Use the text on the Prussian school system to answer these questions.
1. What was the eight-year course of primary education called?
2. Who was appointed minister of education in 1809?
3. Which U.S. state was the first to pass a compulsory education law, and in what year?

## Text section
-.-.-

The system provided an eight-year course of primary education called Volksschule, covering reading, writing, religious instruction, and a strict education in duty, discipline, and obedience. Frederick also formalized secondary stages: the Realschule and the Gymnasium, which prepared students for university.2

After Prussia's catastrophic defeat by Napoleon at the Battles of Jena and Auerstedt in 1806, reformers overhauled the system. In 1809, Wilhelm von Humboldt was appointed minister of education. His reforms emphasized broad general knowledge over vocational training and insisted on academic freedom, though the system remained centrally administered. In 1810, Prussia introduced state certification requirements for teachers, significantly raising the standard of instruction across the country.3

By the 1830s, the system had achieved compulsory attendance, a prescribed national curriculum for each grade, trained and certified teachers with state salaries, national examinations, and mandatory kindergarten.4

1763
The year Frederick the Great made primary education compulsory for all Prussian children

The Prussian model was adopted internationally. Horace Mann, then secretary of the Massachusetts Board of Education, traveled to Prussia in 1843, studied its school system, and returned to advocate for a similar structure in the United States.5 In 1852, Massachusetts became the first U.S. state to pass a compulsory education law. Other states followed over the next several decades.

-.-.-

## Dataset

Relaxed structures from a DFT study of the reaction SiHCl(g) → SiHCl* (addition to dangling bonds; the Si atom bridges the two sites) at two neighbouring atoms of a step's edge (bare Si and bare Si) on otherwise H-covered Si(001)-2×1 with unrebonded SB steps

They can include metastable forms and reference structures, such as a clean host or a free molecule. Learned potentials proposed many of the starting structures, and made any amorphous part.

A slab (ClH99Si205, net moment 2 μB), relaxed in r2SCAN+rVV10 with the first 128 atoms held:
305
Lattice="15.3748 0 0 0 30.7495 0 0 0 25" pbc="T T F"
H 1.922 0.789 6
H 5.766 0.789 6
H 9.609 0.789 6
H 13.453 0.789 6
H 1.922 3.055 6
H 5.766 3.055 6
H 9.609 3.055 6
H 13.453 3.055 6
H 1.922 4.633 6
H 5.766 4.633 6
H 9.609 4.633 6
H 13.453 4.633 6
H 1.922 6.899 6
H 5.766 6.899 6
H 9.609 6.899 6
H 13.453 6.899 6
H 1.922 8.476 6
H 5.766 8.476 6
H 9.609 8.476 6
H 13.453 8.476 6
H 1.922 10.742 6
H 5.766 10.742 6
H 9.609 10.742 6
H 13.453 10.742 6
H 1.922 12.32 6
H 5.766 12.32 6
H 9.609 12.32 6
H 13.453 12.32 6
H 1.922 14.586 6
H 5.766 14.586 6
H 9.609 14.586 6
H 13.453 14.586 6
H 1.922 16.164 6
H 5.766 16.164 6
H 9.609 16.164 6
H 13.453 16.164 6
H 1.922 18.43 6
H 5.766 18.43 6
H 9.609 18.43 6
H 13.453 18.43 6
H 1.922 20.007 6
H 5.766 20.007 6
H 9.609 20.007 6
H 13.453 20.007 6
H 1.922 22.273 6
H 5.766 22.273 6
H 9.609 22.273 6
H 13.453 22.273 6
H 1.922 23.851 6
H 5.766 23.851 6
H 9.609 23.851 6
H 13.453 23.851 6
H 1.922 26.117 6
H 5.766 26.117 6
H 9.609 26.117 6
H 13.453 26.117 6
H 1.922 27.695 6
H 5.766 27.695 6
H 9.609 27.695 6
H 13.453 27.695 6
H 1.922 29.961 6
H 5.766 29.961 6
H 9.609 29.961 6
H 13.453 29.961 6
Si 1.922 1.922 6.968
Si 5.766 1.922 6.968
Si 9.609 1.922 6.968
Si 13.453 1.922 6.968
Si 1.922 5.766 6.968
Si 5.766 5.766 6.968
Si 9.609 5.766 6.968
Si 13.453 5.766 6.968
Si 1.922 9.609 6.968
Si 5.766 9.609 6.968
Si 9.609 9.609 6.968
Si 13.453 9.609 6.968
Si 1.922 13.453 6.968
Si 5.766 13.453 6.968
Si 9.609 13.453 6.968
Si 13.453 13.453 6.968
Si 1.922 17.297 6.968
Si 5.766 17.297 6.968
Si 9.609 17.297 6.968
Si 13.453 17.297 6.968
Si 1.922 21.14 6.968
Si 5.766 21.14 6.968
Si 9.609 21.14 6.968
Si 13.453 21.14 6.968
Si 1.922 24.984 6.968
Si 5.766 24.984 6.968
Si 9.609 24.984 6.968
Si 13.453 24.984 6.968
Si 1.922 28.828 6.968
Si 5.766 28.828 6.968
Si 9.609 28.828 6.968
Si 13.453 28.828 6.968
Si 0 1.922 8.327
Si 3.844 1.922 8.327
Si 7.687 1.922 8.327
Si 11.531 1.922 8.327
Si 0 5.766 8.327
Si 3.844 5.766 8.327
Si 7.687 5.766 8.327
Si 11.531 5.766 8.327
Si 0 9.609 8.327
Si 3.844 9.609 8.327
Si 7.687 9.609 8.327
Si 11.531 9.609 8.327
Si 0 13.453 8.327
Si 3.844 13.453 8.327
Si 7.687 13.453 8.327
Si 11.531 13.453 8.327
Si 0 17.297 8.327
Si 3.844 17.297 8.327
Si 7.687 17.297 8.327
Si 11.531 17.297 8.327
Si 0 21.14 8.327
Si 3.844 21.14 8.327
Si 7.687 21.14 8.327
Si 11.531 21.14 8.327
Si 0 24.984 8.327
Si 3.844 24.984 8.327
Si 7.687 24.984 8.327
Si 11.531 24.984 8.327
Si 0 28.828 8.327
Si 3.844 28.828 8.327
Si 7.687 28.828 8.327
Si 11.531 28.828 8.327
Si 0 0.002 9.624
Si 3.843 0.001 9.624
Si 7.687 0.001 9.624
Si 11.531 0.002 9.624
Si 3.839 7.685 9.622
Si 7.686 7.685 9.625
Si 11.529 7.686 9.624
Si 15.373 7.686 9.625
Si 0 3.843 9.745
Si 3.839 3.841 9.741
Si 7.687 3.842 9.744
Si 11.533 3.842 9.742
Si 3.861 11.513 9.717
Si 7.672 11.514 9.718
Si 11.542 11.513 9.72
Si 15.357 11.514 9.717
Si 3.869 15.37 9.691
Si 7.664 15.371 9.687
Si 11.555 15.371 9.687
Si 15.358 15.372 9.686
Si 3.876 19.22 9.68
Si 7.654 19.219 9.682
Si 11.568 19.22 9.681
Si 15.342 19.218 9.683
Si 3.864 23.066 9.686
Si 7.668 23.066 9.686
Si 11.553 23.066 9.685
Si 15.356 23.066 9.686
Si 3.861 26.924 9.714
Si 7.67 26.924 9.714
Si 11.549 26.924 9.713
Si 15.358 26.924 9.714
Si 1.922 0.02 10.932
Si 5.765 0.003 10.932
Si 9.609 0.019 10.932
Si 13.453 0.006 10.932
Si 1.919 7.666 10.933
Si 5.76 7.672 10.927
Si 9.608 7.665 10.933
Si 13.45 7.68 10.933
Si 9.613 19.226 10.949
Si 1.925 15.328 10.995
Si 9.61 15.336 10.989
Si 1.923 19.218 10.954
Si 1.923 23.109 10.994
Si 9.611 23.114 10.991
Si 9.61 26.996 11.049
Si 5.759 3.833 11.142
Si 9.613 3.836 11.146
Si 1.922 11.442 11.056
Si 9.605 11.44 11.068
Si 5.768 11.505 11.145
Si 13.449 11.516 11.144
Si 5.771 15.376 11.115
Si 13.456 15.387 11.103
Si 5.763 19.222 11.12
Si 13.454 19.219 11.126
Si 5.765 23.053 11.099
Si 13.455 23.053 11.098
Si 5.765 26.92 11.139
Si 13.454 26.92 11.139
Si 1.922 26.994 11.052
Si 1.92 3.842 11.153
Si 13.452 3.843 11.151
Si 1.927 13.384 12.336
Si 9.627 13.391 12.339
Si 1.923 17.286 12.269
Si 9.613 17.297 12.264
Si 1.923 21.151 12.268
Si 9.612 21.158 12.266
Si 1.923 25.055 12.334
Si 9.611 25.059 12.331
Si 1.921 1.83 12.416
Si 5.764 1.822 12.41
Si 9.61 1.829 12.415
Si 13.453 1.825 12.411
Si 5.753 5.845 12.397
Si 9.615 5.844 12.404
Si 1.919 5.854 12.415
Si 13.451 5.861 12.411
Si 1.92 9.485 12.403
Si 5.759 9.486 12.408
Si 9.6 9.478 12.414
Si 13.448 9.499 12.41
Si 1.922 28.949 12.399
Si 5.765 28.933 12.408
Si 9.609 28.949 12.399
Si 13.453 28.935 12.407
Si 5.762 13.458 12.514
Si 13.46 13.477 12.505
Si 5.763 17.302 12.518
Si 13.454 17.295 12.526
Si 5.766 21.146 12.52
Si 13.455 21.145 12.521
Si 5.766 24.958 12.495
Si 13.455 24.958 12.494
Si -0.001 1.21 13.629
Si 3.844 1.209 13.629
Si 7.686 1.21 13.627
Si 11.532 1.209 13.628
Si 7.681 6.431 13.604
Si 3.842 6.47 13.627
Si 11.528 6.473 13.629
Si 15.371 6.475 13.629
Si 7.673 8.831 13.611
Si 3.84 8.882 13.63
Si 11.527 8.887 13.63
Si 15.372 8.887 13.625
Si 0 29.548 13.624
Si 3.843 29.547 13.624
Si 7.688 29.548 13.623
Si 11.531 29.548 13.624
Si 7.796 17.357 13.745
Si 0.08 13.48 13.775
Si 3.769 13.47 13.785
Si 7.778 13.527 13.766
Si 11.466 13.544 13.752
Si 0.114 17.298 13.764
Si 3.734 17.297 13.763
Si 11.42 17.311 13.762
Si 0.113 21.14 13.761
Si 3.734 21.14 13.761
Si 7.8 21.168 13.758
Si 11.423 21.153 13.758
Si 0.072 24.958 13.768
Si 3.774 24.958 13.768
Si 7.76 24.975 13.765
Si 11.462 24.966 13.765
H 0.099 12.262 14.645
H 0.089 26.175 14.639
H 3.757 26.175 14.64
H 7.776 26.202 14.623
H 11.446 26.186 14.632
H 3.732 12.252 14.651
H 3.848 1.738 15.025
H 7.683 1.739 15.023
H 11.533 1.738 15.025
H 15.371 1.738 15.025
H 3.848 5.935 15.022
H 7.678 5.91 15.003
H 11.529 5.941 15.024
H 15.369 5.946 15.025
H 7.647 9.274 15.03
H 0.005 9.416 15.021
H 3.837 9.412 15.024
H 11.527 9.417 15.025
Si 0.721 15.389 15.001
Si 3.133 15.387 15.003
Si 10.795 15.406 15.012
Si 8.388 15.455 14.967
Si 0.72 19.22 14.98
Si 3.127 19.219 14.98
Si 10.814 19.236 14.979
Si 8.409 19.257 14.978
Si 0.718 23.051 14.996
Si 3.129 23.05 14.996
Si 8.406 23.074 14.995
Si 10.816 23.062 14.995
H 0.008 29.018 15.019
H 3.835 29.017 15.019
H 7.696 29.02 15.019
H 11.523 29.018 15.019
H 9.162 10.98 15.395
Si 8.248 12.142 15.569
H 0.183 15.408 16.393
H 3.669 15.411 16.395
H 7.827 15.438 16.35
H 11.329 15.438 16.404
H 0.183 19.22 16.373
H 3.664 19.22 16.373
H 7.866 19.241 16.368
H 11.352 19.235 16.372
H 0.181 23.032 16.389
H 3.665 23.032 16.389
H 7.868 23.045 16.387
H 11.354 23.041 16.387
Cl 6.549 11.524 16.572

-.-.-

## Output of the exercise
1. Volksschule
2. Wilhelm von Humboldt
3. Massachusetts, in 1852